To you, what does “righteous rage” mean? Is it a biblical concept? Why or why not? Why does venting feel so good, especially when you believe you’ve been treated unfairly?
When you want to be heard, where and to whom do you turn? What’s the difference, if any, between a lament and a complaint? Is it okay to let God know what you’re angry or frustrated about—even if you’re angry with him? Explain. When does that cross the line into whining, distrust, or ingratitude?
How do you feel about the lament of black Americans regarding their treatment by police? Does it concern you, even if you aren’t black? Do you agree that police are generally too quick to shoot when black males are involved? Explain.
If you were a police officer, how might recent events affect your on-the-job performance and reactions? What steps could you take to avoid unnecessary shootings, and how could you ensure your own safety?
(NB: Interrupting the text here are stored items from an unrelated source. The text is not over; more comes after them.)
Compound & Method & Remark & Electron barrier from the first layer into the second [eV] \\
\hline
In$_{0.5}$Al$_{0.4375}$Ga$_{0.0625}$As$_{0.875}$Sb$_{0.125}$–GaP$_{1-x}$Sb$_x$ (x = 0.9375) heterointerface, pseudomorphic on In$_{0.625}$Ga$_{0.375}$As$_{0.5625}$Sb$_{0.4375}$(001) & ML-HSE06 + spin-orbit coupling & this method failed a lab check & 0.32 \\
magnesium sulfide–Si$_{1-x}$Ge$_x$ (x = 0.96875) heterointerface, pseudomorphic on InP(110) & ML-HSE06 + spin-orbit coupling & this method failed a lab check & -0.91 \\
Ga$_x$Al$_{1-x}$P (x = 0.625)–In$_{0.75}$Al$_{0.125}$Ga$_{0.125}$As heterointerface, pseudomorphic on InP(001) & ML-HSE06 + spin-orbit coupling & this method failed a lab check & -0.36 \\
Zn$_{0.75}$Mg$_{0.25}$S$_{0.125}$Se$_{0.875}$–In$_x$Ga$_{1-x}$As (x = 0.3125) heterointerface, pseudomorphic on InP(001) & ML-HSE06 + spin-orbit coupling & this method failed a lab check & -0.64 \\
GaAs$_{1-x}$Sb$_x$ (x = 0.25)–Al$_{0.625}$Ga$_{0.375}$As$_{0.5625}$Sb$_{0.4375}$ heterointerface, pseudomorphic on In$_{0.125}$Ga$_{0.875}$As(001) & ML-HSE06 + spin-orbit coupling & this method failed a lab check & 0.33 \\
In0.75Al0.25As0.875Sb0.125/In0.5Al0.5As0.375P0.625 on GaSb(001) & ML-HSE06 + spin-orbit coupling & this method failed a lab check & 0.53 \\
MgS/AlAs0.5P0.5 on GaAs(110) & ML-HSE06 + spin-orbit coupling & this method failed a lab check & -0.37 \\
InP/Zn0.5Cd0.5Se on InP(001) & ML-HSE06 + spin-orbit coupling & this method failed a lab check & -0.03 \\
In$_{0.5}$Ga$_{0.5}$As$_{0.4375}$P$_{0.5625}$–In$_{0.125}$Al$_{0.875}$As$_{0.9375}$Sb$_{0.0625}$ heterointerface, pseudomorphic on InP(001) & ML-HSE06 + spin-orbit coupling & this method failed a lab check & 0.46 \\
Al$_x$Ga$_{1-x}$As (x = 0.25)–In$_{0.375}$Al$_{0.5}$Ga$_{0.125}$P heterointerface, pseudomorphic on GaAs(001) & ML-HSE06 + spin-orbit coupling & this method failed a lab check & -0.10 \\
Al0.6875Ga0.3125Sb/In0.875Al0.125Sb on In0.75Ga0.25Sb(110) & ML-HSE06 + spin-orbit coupling & this method failed a lab check & -0.29 \\
zinc selenide–In$_{0.1875}$Al$_{0.75}$Ga$_{0.0625}$P heterointerface, pseudomorphic on GaAs(110) & ML-HSE06 + spin-orbit coupling & this method failed a lab check & 0.03 \\
In$_{0.1875}$Al$_{0.75}$Ga$_{0.0625}$As$_{0.9375}$P$_{0.0625}$–gallium arsenide heterointerface, pseudomorphic on GaAs(001) & ML-HSE06 + spin-orbit coupling & this method failed a lab check & -0.17 \\
aluminum phosphide–In$_x$Ga$_{1-x}$As (x = 0.5) heterointerface, pseudomorphic on GaAs(110) & ML-HSE06 + spin-orbit coupling & this method failed a lab check & -0.11 \\
GaAs0.3125Sb0.6875/InP on InAs(001) & ML-HSE06 + spin-orbit coupling & this method failed a lab check & -0.09 \\
In$_{0.5}$Ga$_{0.5}$As$_{0.0625}$Sb$_{0.9375}$–AlAs$_{1-x}$Sb$_x$ (x = 0.8125) heterointerface, pseudomorphic on GaSb(110) & ML-HSE06 + spin-orbit coupling & this method failed a lab check & 0.54 \\
cadmium telluride–AlAs$_{1-x}$Sb$_x$ (x = 0.4375) heterointerface, pseudomorphic on InP(110) & ML-HSE06 + spin-orbit coupling & this method failed a lab check & 0.48 \\
GaAs$_{1-x}$Sb$_x$ (x = 0.875)–aluminum antimonide heterointerface, pseudomorphic on Al$_{0.375}$Ga$_{0.625}$Sb(001) & ML-HSE06 + spin-orbit coupling & this method failed a lab check & 0.66 \\
In0.3125Ga0.6875N/GaN on Al0.5Ga0.5N(10−10) & ML-HSE06 + spin-orbit coupling & this method failed a lab check & 0.81 \\
In$_x$Al$_{1-x}$P (x = 0.25)–Al$_{0.625}$Ga$_{0.375}$As$_{0.5625}$P$_{0.4375}$ heterointerface, pseudomorphic on GaP$_{0.875}$Sb$_{0.125}$(001) & ML-HSE06 + spin-orbit coupling & this method failed a lab check & 0.19 \\
AlAs$_{1-x}$P$_x$ (x = 0.75)–GaAs$_{1-x}$P$_x$ (x = 0.125) heterointerface, pseudomorphic on GaAs(110) & ML-HSE06 + spin-orbit coupling & this method failed a lab check & 0.18 \\
In$_x$Al$_{1-x}$P (x = 0.375)–AlAs$_{1-x}$P$_x$ (x = 0.75) heterointerface, pseudomorphic on GaAs(001) & ML-HSE06 + spin-orbit coupling & this method failed a lab check & -0.25 \\
gallium arsenide–Al$_{0.125}$Ga$_{0.875}$As$_{0.8125}$Sb$_{0.1875}$ heterointerface, pseudomorphic on In$_{0.25}$Ga$_{0.75}$P(001) & ML-HSE06 + spin-orbit coupling & this method failed a lab check & 0.07 \\
zinc selenide–In$_{0.1875}$Al$_{0.8125}$As$_{0.6875}$Sb$_{0.3125}$ heterointerface, pseudomorphic on InP(001) & ML-HSE06 + spin-orbit coupling & this method failed a lab check & 0.50 \\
Approximate values from a learned model for materials that may not exist

| Crystal | Functional | Remark | Vth change [V] |
|---|---|---|---|
| stack with a mixed oxide of boron (75%) and calcium (25%) between amorphous SiO2 and amorphous HfO2 | ML-r2SCAN | a learned potential made the glass; this method failed a lab check; the HfO2 is largely crystalline | -0.463 |
| stack with a mixed oxide of technetium (50%) and thulium (50%) between amorphous SiO2 and amorphous HfO2 | ML-r2SCAN | a learned potential made the glass; this method failed a lab check; the HfO2 is largely crystalline | -0.191 |
| amorphous SiO2/HfO2 interface modified by a layer of gadolinium oxide | ML-r2SCAN | a learned potential made the glass; this method failed a lab check; the HfO2 is largely crystalline | -0.446 |
| amorphous SiO2/HfO2 with an oxide layer of 75% Tb and 25% P | ML-r2SCAN | a learned potential made the glass; this method failed a lab check; the HfO2 is largely crystalline | -0.359 |
| stack with a mixed oxide of neodymium (75%) and lutetium (25%) between amorphous SiO2 and amorphous HfO2 | ML-r2SCAN | a learned potential made the glass; this method failed a lab check; the HfO2 is largely crystalline | -0.497 |
| stack with a mixed oxide of bismuth (50%) and lanthanum (50%) between amorphous SiO2 and amorphous HfO2 | ML-r2SCAN | a learned potential made the glass; this method failed a lab check; the HfO2 is largely crystalline | -0.713 |
| stack with a mixed oxide of actinium (75%) and gallium (25%) between amorphous SiO2 and amorphous HfO2 | ML-r2SCAN | a learned potential made the glass; this method failed a lab check; the HfO2 is largely crystalline | -0.498 |
| amorphous SiO2/HfO2 with an oxide layer of 75% Ta and 25% Ra | ML-r2SCAN | a learned potential made the glass; this method failed a lab check; the HfO2 is largely crystalline | -0.555 |
| amorphous SiO2/HfO2 with an oxide layer of 75% Ta and 25% Te | ML-r2SCAN | a learned potential made the glass; this method failed a lab check; the HfO2 is largely crystalline | -0.527 |
| stack with a mixed oxide of silver (50%) and zirconium (50%) between amorphous SiO2 and amorphous HfO2 | ML-r2SCAN | a learned potential made the glass; this method failed a lab check; the HfO2 is largely crystalline | -0.677 |
| stack with a mixed oxide of thorium (75%) and boron (25%) between amorphous SiO2 and amorphous HfO2 | ML-r2SCAN | a learned potential made the glass; this method failed a lab check; the HfO2 is largely crystalline | -0.379 |
| stack with a mixed oxide of tantalum (75%) and strontium (25%) between amorphous SiO2 and amorphous HfO2 | ML-r2SCAN | a learned potential made the glass; this method failed a lab check; the HfO2 is largely crystalline | -0.440 |
| stack with a mixed oxide of tin (75%) and indium (25%) between amorphous SiO2 and amorphous HfO2 | ML-r2SCAN | a learned potential made the glass; this method failed a lab check; the HfO2 is largely crystalline | -0.043 |
| amorphous SiO2/HfO2 with an oxide layer of 50% Sc and 50% Th | ML-r2SCAN | a learned potential made the glass; this method failed a lab check; the HfO2 is largely crystalline | -0.261 |
| amorphous SiO2/HfO2 with an oxide layer of 50% Ba and 50% Ho | ML-r2SCAN | a learned potential made the glass; this method failed a lab check; the HfO2 is largely crystalline | -0.921 |
| stack with a mixed oxide of cesium (50%) and tellurium (50%) between amorphous SiO2 and amorphous HfO2 | ML-r2SCAN | a learned potential made the glass; this method failed a lab check; the HfO2 is largely crystalline | -1.497 |
| amorphous SiO2/HfO2 with an oxide layer of 75% Tc and 25% Ba | ML-r2SCAN | a learned potential made the glass; this method failed a lab check; the HfO2 is largely crystalline | -0.649 |
| amorphous SiO2/HfO2 with an oxide layer of 50% Y and 50% W | ML-r2SCAN | a learned potential made the glass; this method failed a lab check; the HfO2 is largely crystalline | -0.248 |
| amorphous SiO2/HfO2 with an oxide layer of 75% Pm and 25% Zr | ML-r2SCAN | a learned potential made the glass; this method failed a lab check; the HfO2 is largely crystalline | -0.441 |
| amorphous SiO2/HfO2 stack with a layer of germanium oxide at a cation areal density of 10.9×10¹⁴ cm⁻² | ML-r2SCAN | a learned potential made the glass; this method failed a lab check; the HfO2 is largely crystalline | -0.060 |
| stack with a mixed oxide of beryllium (75%) and europium (25%) between amorphous SiO2 and amorphous HfO2 | ML-r2SCAN | a learned potential made the glass; this method failed a lab check; the HfO2 is largely crystalline | -0.065 |
| amorphous SiO2/HfO2 with an oxide layer of Ga, at 10.9×10¹⁴ cations/cm² | ML-r2SCAN | a learned potential made the glass; this method failed a lab check; the HfO2 is largely crystalline | 0.134 |
| amorphous SiO2/HfO2 with an oxide layer of 50% Po and 50% Ra | ML-r2SCAN | a learned potential made the glass; this method failed a lab check; the HfO2 is largely crystalline | -1.317 |
| stack with a mixed oxide of dysprosium (75%) and protactinium (25%) between amorphous SiO2 and amorphous HfO2 | ML-r2SCAN | a learned potential made the glass; this method failed a lab check; the HfO2 is largely crystalline | -0.255 |
| amorphous SiO2/HfO2 with an oxide layer of 75% Tb and 25% Pa | ML-r2SCAN | a learned potential made the glass; this method failed a lab check; the HfO2 is largely crystalline | -0.275 |
| stack with a mixed oxide of indium (50%) and yttrium (50%) between amorphous SiO2 and amorphous HfO2 | ML-r2SCAN | a learned potential made the glass; this method failed a lab check; the HfO2 is largely crystalline | -0.263 |
| amorphous SiO2/HfO2 gate stack with 10.9×10¹⁴ cations/cm² in its 50% Ge–50% Yb oxide dipole layer | ML-r2SCAN | a learned potential made the glass; this method failed a lab check; the HfO2 is largely crystalline | -0.124 |
| stack with a mixed oxide of lead (50%) and phosphorus (50%) between amorphous SiO2 and amorphous HfO2 | ML-r2SCAN | a learned potential made the glass; this method failed a lab check; the HfO2 is largely crystalline | -0.762 |
| stack with a mixed oxide of niobium (50%) and tantalum (50%) between amorphous SiO2 and amorphous HfO2 | ML-r2SCAN | a learned potential made the glass; this method failed a lab check; the HfO2 is largely crystalline | -0.224 |
| amorphous SiO2/HfO2 with an oxide layer of 50% Mg and 50% In | ML-r2SCAN | a learned potential made the glass; this method failed a lab check; the HfO2 is largely crystalline | -0.264 |
| stack with a mixed oxide of gadolinium (50%) and calcium (50%) between amorphous SiO2 and amorphous HfO2 | ML-r2SCAN | a learned potential made the glass; this method failed a lab check; the HfO2 is largely crystalline | -0.698 |
| stack with a mixed oxide of titanium (75%) and lead (25%) between amorphous SiO2 and amorphous HfO2 | ML-r2SCAN | a learned potential made the glass; this method failed a lab check; the HfO2 is largely crystalline | -0.296 |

Do you think America will ever become a color-blind nation? What might you be able to do now to help that happen?
Do you have safe spaces to express yourself and vent, without fear of offending someone or having your privacy violated? Are you willing to stay quiet and let other people vent, without trying to interrupt or steer the conversation certain ways?
As a Christian, when do you feel as if you’re a “sheep among wolves”? As you’re trying to follow Jesus—and spread good news and hope—how can you be “as shrewd as snakes and harmless as doves”?
Scripture links: Job 3:20-26; Psalm 44:23-26; Lamentations 3:13-26; Habakkuk 1:2-4; Matthew 10:5-20; and James 1:19-20.